On the other hand, I adored the younger sisters, - specially Sister Stephanie, who was always laughing, and who shared my passion for animals. Her charges included Billy the Convent Cat (whose markings echoed the nuns’ habits, right down to a wimple under his chin), Jason the dog, an ever increasing family of guinea pigs (whose offspring were popular purchases at the annual Mission Sale) and any number of damaged birds. Together with my friends, I’d ask special permission to visit the higgledy-piggledy encampment of hutches and hen-runs behind the hedge near Our Lady’s grotto, certain that to be a nun would be the passport to a limitless family of pets and sisters (both equally attractive to an only child). I think, too, I was attracted by the genuine joy that seemed to surround Sister Stephanie. When she sang and played her guitar in chapel, her whole being was there in the music, and I recognised that she was focussed on something wonderful beyond my imaginings.
But, though I was fascinated by statues and holy pictures, and carried around my rosary like all my RC friends, looking on wistfully as they made their First Communions in full bridal splendour, I wasn’t really ripe for conversion. Aunty A, the Belfast Catholic who lived next door to us would tease my mother by referring to us as “Separated brethren” but I knew that, like Sister Theresa my form teacher and Sister St Francis who taught me French, she prayed regularly that we might recognise our errors and join the True Church.
Even then, I found that vaguely disturbing.

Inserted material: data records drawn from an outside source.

DFT results

## YCo₂GaO₅ (No. 194)
HSE06 results
calculated band gap: 2.96 eV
DFT results

| crystal | symmetry | system | theory | E_vac − E_F [eV] |
|---|---|---|---|---|
| C₄Sc₃ | P4/m | (110) slab | r2SCAN | 3.20 |
| Fe2CoRh | P4/mmm | (103) surface | r2SCAN | 4.49 |
| Ti3W | Fm-3m | (111) surface | r2SCAN | 3.65 |
| Hf₂MgN₃ | C2/m | (131) slab | r2SCAN | 2.04 |
| NdNi₂Sb₂ | I4/mmm | (116) slab, spin polarization neglected | r2SCAN | 3.89 |
| NaPd3Hg5 | Aem2 | (010) surface | r2SCAN | 3.67 |
| B₆Re₂Ru | Cmcm | (110) slab | r2SCAN | 5.03 |
| Ag₃Mn | P4/nmm | (110) slab | r2SCAN | 4.11 |
| Pd4ZnAl3 | P4/mmm | (103) surface | r2SCAN | 4.64 |
| Fe3Ni | Pm-3n | (110) surface | r2SCAN | 3.94 |
| Al₂CuRe | P4/mmm | (211) slab | r2SCAN | 4.54 |
| Ge₂Mg₂PdZn | P4̄m2 | (001) slab | r2SCAN | 4.05 |
| Si₁₀Ta₂W₃ | C2/m | (201) slab | r2SCAN | 4.41 |
| Hf5Ir3B | P63/mcm | (10-11) surface | PBEsol | 3.75 |
| Cu₃H₂ | R3̄c | (101̄7) slab | r2SCAN | 4.67 |
| Ti3Mo | Immm | (103) surface | r2SCAN | 3.59 |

{"compound": "6H-SiC", "space_group": "#186", "system": "started as P63mc (form 2)", "method": "PET-OMAD-S (machine-learned potential)", "E − E(P63mc, form 1) [meV per atom]": -0.86}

Of course, I didn’t want to go to hell….and there were enough stories of souls in torment to give me a very clear picture of what that might entail….but I liked my own church, where the incense and vestments were far more awe-inspiring than the guitars and Kum-bay-ah of the Convent chapel. If I’d been 10 years older, and grown up before Vatican 2, I might have seen things differently, but the reformed liturgy of the late 60s just didn’t hit the spot for me. I needed full liturgical drama, Mozart and mystery.
But one thing I’ve never forgotten from those First Friday Masses, squashed uncomfortably into the lower school pews, to the south of the altar.
“The Mass is ended. Go in peace” the priest would direct us, before departing himself, an imposing figure flanked by servers.
But the nuns sang on, so for a few minutes at least we went nowhere. Instead I would watch, week after week, as the vestry door opened and Father X, stripped of his gorgeous vestments, and now a pedestrian figure in clerical black, came quietly back into the chapel to kneel in a back pew.
Nobody ever told me what was happening, but I somehow knew that he was thanking God for the miracle he had just been a part of, and praying for grace and strength before he left that place…
At the end of the Eucharist now, I say a quick prayer with choristers and servers, and then head straight to the west door for the weekly ritual of handshakes, hugs and greetings which seems integral to maintaining our community. As an extrovert I love that, of course, but I know I miss out on something. The danger of plunging immediately into relationships at the porch is that I might just be seduced into thinking it’s all about me, and the wonder of the Eucharist is too easily overlaid by the joys and concerns I encounter straight afterwards. Of course, they too are part of the worship...but so is the pause, the recognition that something amazing has happened, the time aside to say thank you.